▶ **Work request**: According to the article on new word discovery below, what does one need to do when migrating dictionary-based segmentation to a new domain to achieve better results?

▶ **Document section**:

+===+

[Chinese Segmentation Series] 2. New Word Discovery Based on Segmentation

By 苏剑林 | August 18, 2016

The previous article discussed fast segmentation based on dictionaries and AC automata. Dictionary-based segmentation has a distinct advantage: it is easy to maintain and adapts well to specific fields. If migrating to a new domain, one only needs to add new words corresponding to that field to achieve better results. Of course, whether a high-quality, domain-adapted dictionary is easy to obtain depends on the specific situation. This article focuses on the discovery of new words.

+===+

▶ **Source material**:
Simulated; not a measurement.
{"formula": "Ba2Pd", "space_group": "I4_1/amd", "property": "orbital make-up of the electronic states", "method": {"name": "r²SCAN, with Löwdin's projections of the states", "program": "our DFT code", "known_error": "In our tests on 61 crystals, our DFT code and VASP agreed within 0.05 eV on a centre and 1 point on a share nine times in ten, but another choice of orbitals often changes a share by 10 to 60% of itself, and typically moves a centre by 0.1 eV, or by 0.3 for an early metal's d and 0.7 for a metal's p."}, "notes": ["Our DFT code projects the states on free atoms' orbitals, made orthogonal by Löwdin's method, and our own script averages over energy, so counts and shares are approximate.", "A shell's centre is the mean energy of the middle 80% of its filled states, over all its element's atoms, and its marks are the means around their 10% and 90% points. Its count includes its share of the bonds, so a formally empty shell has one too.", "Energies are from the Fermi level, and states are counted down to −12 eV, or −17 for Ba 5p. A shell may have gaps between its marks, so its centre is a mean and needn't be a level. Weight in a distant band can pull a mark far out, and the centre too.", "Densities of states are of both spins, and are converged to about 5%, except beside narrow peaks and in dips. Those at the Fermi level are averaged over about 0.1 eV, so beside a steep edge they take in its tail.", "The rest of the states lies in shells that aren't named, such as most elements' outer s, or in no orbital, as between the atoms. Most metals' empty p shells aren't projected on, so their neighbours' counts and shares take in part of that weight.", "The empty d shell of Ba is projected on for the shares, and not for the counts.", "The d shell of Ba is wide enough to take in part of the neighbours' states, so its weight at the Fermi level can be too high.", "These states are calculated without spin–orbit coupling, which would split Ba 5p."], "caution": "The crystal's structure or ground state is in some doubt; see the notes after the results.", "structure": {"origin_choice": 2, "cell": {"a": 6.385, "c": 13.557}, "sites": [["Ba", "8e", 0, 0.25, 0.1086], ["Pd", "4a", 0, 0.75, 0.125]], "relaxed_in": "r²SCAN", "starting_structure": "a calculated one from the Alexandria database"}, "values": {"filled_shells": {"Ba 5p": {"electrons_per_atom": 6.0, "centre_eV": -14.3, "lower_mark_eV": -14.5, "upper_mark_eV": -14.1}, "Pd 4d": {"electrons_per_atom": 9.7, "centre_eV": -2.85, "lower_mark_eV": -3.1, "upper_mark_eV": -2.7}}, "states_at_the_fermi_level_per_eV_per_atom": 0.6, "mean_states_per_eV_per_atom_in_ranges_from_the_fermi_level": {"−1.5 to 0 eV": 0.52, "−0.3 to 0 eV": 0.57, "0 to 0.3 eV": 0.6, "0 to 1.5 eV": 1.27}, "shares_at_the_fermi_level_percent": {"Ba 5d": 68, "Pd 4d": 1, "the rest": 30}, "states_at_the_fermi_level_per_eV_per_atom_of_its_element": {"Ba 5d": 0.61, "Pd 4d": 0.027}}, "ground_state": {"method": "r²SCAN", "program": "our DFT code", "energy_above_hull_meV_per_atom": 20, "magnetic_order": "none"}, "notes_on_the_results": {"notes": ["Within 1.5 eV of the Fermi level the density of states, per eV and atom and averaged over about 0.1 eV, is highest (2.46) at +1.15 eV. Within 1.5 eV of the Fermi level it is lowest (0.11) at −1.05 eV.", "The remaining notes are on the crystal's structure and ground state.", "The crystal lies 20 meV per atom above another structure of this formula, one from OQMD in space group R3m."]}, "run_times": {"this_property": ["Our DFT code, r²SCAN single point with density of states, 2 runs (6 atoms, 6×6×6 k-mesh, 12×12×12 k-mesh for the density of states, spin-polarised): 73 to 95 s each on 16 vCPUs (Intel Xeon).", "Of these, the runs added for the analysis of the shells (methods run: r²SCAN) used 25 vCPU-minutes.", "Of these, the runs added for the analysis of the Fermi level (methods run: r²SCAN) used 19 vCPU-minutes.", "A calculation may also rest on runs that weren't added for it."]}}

+===+

▶ **Problem solution**: Add new words corresponding to that field.